The second “new” manuscript is Scroll 4Q418, “Musar leMevin” (Instruction to  One Who Understands), which is wisdom literature and was also written at the end of the 1st century BCE. According to the IAA, the scroll is similar in character to the biblical book of Proverbs, but also contains apocalyptic messages.

It is written in the format of a sage instructing a disciple in the word of God on how to become righteous and avoid evil, in daily life, marriage and business. “One unusual characteristic of this work is the constant repetition of the Hebrew phrase raz nihyeh, a term whose meaning is still a matter of scholarly debate,” states the IAA release. “Some scholars translate it as ‘the secret of existence,’ but it can also mean ‘the approaching mystery.'”

Israel Antiquities Authority exhibition at the Denver Museum of Nature and Science. (Yoli Shwartz, Israel Antiquities Authority)

Other artifacts of interest include a First Temple era royal estate’s large lintel and a document from the Bar-Kokhba Revolt (132–135 CE).

Rotating exhibition to preserve the scrolls

The 20 Dead Sea Scrolls will be displayed in two groups of 10 at a time, in a rotation of three months each. Upon their return to Israel, the scrolls, written on parchment and papyrus, will be placed for five years in the IAA’s Dead Sea Scroll vault, which is climate-controlled to mimic the conditions of the Judean Desert’s Qumran caves — dark and dry.

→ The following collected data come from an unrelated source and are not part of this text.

Computed values

According to N12, Co6CrMn2Ge3 (space group C2/m, No. 12) has a D(E) averaged from about 0.4 eV below to about 0.4 eV above EF of 0.603 states/eV per atom, a spin polarization P close to the Fermi level of 54.07 % and a highest spin moment of any atom of 2.978 μ_B. According to r²SCAN, a (101) slab of Mn2TaTi3 (space group P4/mmm, No. 123) (11.3 Å thick film) has a surface energy σ of 1.91 J/m2.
{"compound": "amorphous SiO2 functionalized with Si-CH3 at 4.1 groups per nm²", "system": "etch step (*O)3Si(CH3) + HCl(g) → (*O)3SiCl + CH4(g) (HCl replacing CH3), at the Si that starts bonded to O at 1.61, O at 1.64, O at 1.66 and C at 1.84 Å, whose 1.84 Å bond breaks, 1.45 nm² cell", "method": "HSE06-D3(BJ)//r2SCAN+rVV10", "remark": "r2SCAN+rVV10 missed its lab check on barriers; may include the release of crowding strain; one patch of a glass that a learned potential made; one site of one small amorphous model", "intrinsic activation barrier (referenced to the adsorbed reactants) [eV]": 2.27, "ETS (relative to separated reactants) [eV]": 1.87, "transition-state energy relative to the adsorbed products [eV]": 3.10}
{"compound": "β-Si3N4(0001) with 6.0 NH2 and 6.0 NH per nm²", "system": "reaction N-H* + N-SiH2(NHtBu)* → (N)2SiH2* + tBuNH2 (later ligand exchange; following N-H* + SiH2(NHtBu)2 → N-SiH2(NHtBu)* + tBuNH2; the grafted Si is bonded to one NH of the surface), 1.50 nm² cell", "method": "ωB97M-V//r2SCAN+rVV10", "remark": "r2SCAN+rVV10 missed its lab check on barriers", "Ea [eV]": 2.08, "barrier for the back reaction of the adsorbed products [eV]": 1.78}
{"compound": "Si(111) capped by a monolayer of H, one on each topmost Si", "system": "etch step (*Si)SiH3 + HCl(g) → *SiH + SiH3Cl(g) (HCl breaking the last Si-Si back bond), 1.15 nm² cell", "method": "r2SCAN+rVV10", "remark": "this method missed its lab check on barriers", "ΔE‡ relative to the adsorbed state [eV]": 1.35, "ETS relative to the separated reactants [eV]": 1.21, "ETS − E_products(ads) [eV]": 1.99, "overall energy barrier, desorption included (largest energy rise from any state to any later state) [eV]": 1.35}
{"compound": "otherwise H-terminated Si(001)-(2×1)", "system": "reaction CH3* + H* → CH4(g) (recombinative desorption) at the two atoms of one dimer (Ge-CH3 and Ge-H), 2.36 nm² cell", "method": "ωB97M-V//r2SCAN+rVV10 with a CCSD(T) cluster correction", "remark": "r2SCAN+rVV10 missed its lab check on barriers", "Ea [eV]": 2.74, "barrier for the back reaction of the adsorbed products [eV]": 1.67}
{"compound": "hydroxylated monoclinic HfO2(-111) with terminal OH, bridging OH and H2O densities of 2.3, 2.3 and 2.3 nm⁻², respectively", "system": "etch step HBr(g) → Br (on 1 Hf) + H (on 1 O) (HBr splitting its H-Br bond, starting over Hf and O), 1.31 nm² cell", "method": "r2SCAN+rVV10", "remark": "not checked against measurements; no saddle was found", "Ea from the initial state of the path [eV]": 0.00}
{"compound": "Ru(dmbd)(CO)2* on a-Al2O3 (7.2 OH per nm²), formed via Ru(dmbd)(CO)3 → Ru(dmbd)(CO)2* + CO", "system": "reaction Ru(dmbd)(CO)2* + H2 → Ru(dmbd)(CO)2(H2) (which leaves the surface), 1.11 nm² cell", "method": "HSE06-D3(BJ)//r2SCAN+rVV10", "remark": "not checked against measurements; one patch of a glass that a learned potential made; the slab has a lower form", "ΔE‡ (from the adsorbed state) [eV]": 0.75, "apparent activation energy relative to the separated reactants [eV]": 0.62, "ΔE, separated reactants → adsorbed products [eV]": 0.03, "ΔE, separated reactants → separated products [eV]": 0.85, "gaseous product desorption energy [eV]": 0.82}
{"compound": "bare (100) face of TiN", "system": "reaction H2 → H* + H* (with one H going to the surface's N), 1.16 nm² cell", "method": "RPBE//r2SCAN+rVV10", "remark": "r2SCAN+rVV10 missed its lab check on barriers; its electronic state is in doubt", "ΔE‡ (from the adsorbed state) [eV]": 0.94}
{"compound": "(NH2 + H)/AlN(10-10) at a coverage of one NH2 on each surface Al and one H on each surface N", "system": "reaction N-AlMeCl* + NH2 → N-AlCl(CH2)* + NH3 (hydrogen abstraction by a radical; following N-H* + AlMe2Cl → N-AlMeCl* + CH4; the grafted Al is bonded to one N and one NH2 of the surface), 0.93 nm² cell", "method": "RPBE//r2SCAN+rVV10", "remark": "not checked against measurements", "transition-state energy above the adsorbed reactants [eV]": 0.15, "energy of the transition state with respect to the infinitely separated reactants [eV]": 0.14, "transition-state energy relative to the adsorbed products [eV]": 0.66, "overall activation energy (maximum energy increase from any state to any later state, including desorption) [eV]": 0.15}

* tetragonal ordered Hf0.5Ti0.5FeIrGa [P-4m2], Sn atom occupying a Ga lattice site (SnGa) (site 1 of 2), 1 in every 8 substituted: SCAN+rVV10 (remark: doubtful: the moment doesn't fit the electron count, so bands are partly filled on this k-mesh) total spin magnetic moment of the cell 0.803 μB, maximum local spin moment 1.117 μB
* Sr3CoPtO6 [R-3c]: WC maximum local spin moment 2.518 μB
* trigonal InAl4BAs6 [P3m1], Ti atom occupying an In lattice site (TiIn), 1 in every 4 substituted: r2SCAN meta-GGA (remark: doubtful: the moment doesn't fit the electron count, so bands are partly filled on this k-mesh) total spin magnetic moment of the cell 0.778 μB, maximum local spin moment 0.636 μB
* fluorite-type PtIn2, Si atom occupying a Pt lattice site (SiPt), doped with 25% silicon: HSE06 hybrid DFT D(E) averaged from about 0.4 eV below to about 0.4 eV above EF 0.255 states/eV per atom
* orthorhombic RuRh5Al6 [Immm], (001) surface plane, slab thickness = 12.6 Å: DFT (PBEsol) work function Φ 4.85 eV
* trigonal ordered ZnS0.125Se0.875 [P3m1], neutral Se vacancy (VSe) (site 1 of 7), 48-atom cell, chemical potentials of the pure elements: r2SCAN meta-GGA defect formation enthalpy ΔHf 4.03 eV
* trigonal MgCd2Se2Te [P3m1], (11-20) surface plane, slab thickness = 4.4 Å: PET-OMAD-S (machine-learned potential) E_surf 0.28 J/m^2
* trigonal HfCo2P2 [P-3m1], neutral Hf vacancy (VHf), 30-atom cell, chemical potentials of the pure elements: DFT (PBEsol) defect formation enthalpy ΔHf 3.59 eV
* orthorhombic ordered In0.25Ga0.5Al0.25As [Amm2], Zn atom occupying an Al lattice site (ZnAl), 1 in every 4 substituted: DFT (PBEsol) substitution energy E_sub 0.89 eV
* MoNi2Si3 [Pmc21]: r2SCAN meta-GGA a 3.415 angstrom, unit cell dimension b 8.659 angstrom, lattice parameter c 5.187 angstrom, crystal density 6.443 g/cm^3, average nearest-neighbor distance ⟨dNN⟩ 2.302 angstrom, average distance d_avg from Mo to the 10 nearest atoms 2.615 angstrom
* tetragonal U2Co2Sn [P4/mbm], (100) surface plane, slab thickness = 10.8 Å: PBEsol+SOC E_surf 1.85 J/m^2
* tetragonal CaCo2SiP [I4mm], neutral Co-on-Si antisite (CoSi), 25-atom cell, chemical potentials of the pure elements: SevenNet-l3i5 (machine-learned potential) defect formation enthalpy ΔHf 1.75 eV
* tetragonal V7Ru [I4/mmm]: PET-OMat-S (machine-learned potential) lowest zone-centre optic mode frequency (negative when imaginary) 155.0 cm-1
* Nb3WMo2 [Cmmm], (100) surface, 6.8 Å film: HSEsol (remark: doubtful: it includes the strain energy of another functional's geometry) E_surf 3.27 J/m^2
* monoclinic Ag3Pd2Sn [C2]: AM05 D(E) averaged from about 0.4 eV below to about 0.4 eV above EF 0.369 states/eV per atom
* tetragonal Ru2InSn [P4/mmm], neutral Ru-on-In antisite (RuIn), 32-atom cell, chemical potentials of the pure elements: HSE06 hybrid DFT (remark: doubtful: it includes the strain energy of another functional's geometry) defect formation enthalpy ΔHf 2.19 eV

The displayed manuscripts exhibit the main forms of known scroll literary genre, including biblical, extra-biblical and sectarian scrolls. According to the IAA, “They present a unique picture of the spectrum of religious beliefs in Judah in ancient times as well as daily life in the stormy Second Temple period.”

Israel Antiquities Authority conservator Tatiana Treiger holds a fragment of the Tohorot scroll, on public display for the first time at the Denver Museum of Nature and Science. (Yoli Shwartz, Israel Antiquities Authority)

For those lucky enough to be in the Denver, Colorado, area in the next six months, they can be viewed in person. For all other curious readers, the IAA’s Leon Levy Dead Sea Scrolls Digital Library is working towards a comprehensive collection, but even now contains information and images of some 1,000 manuscripts.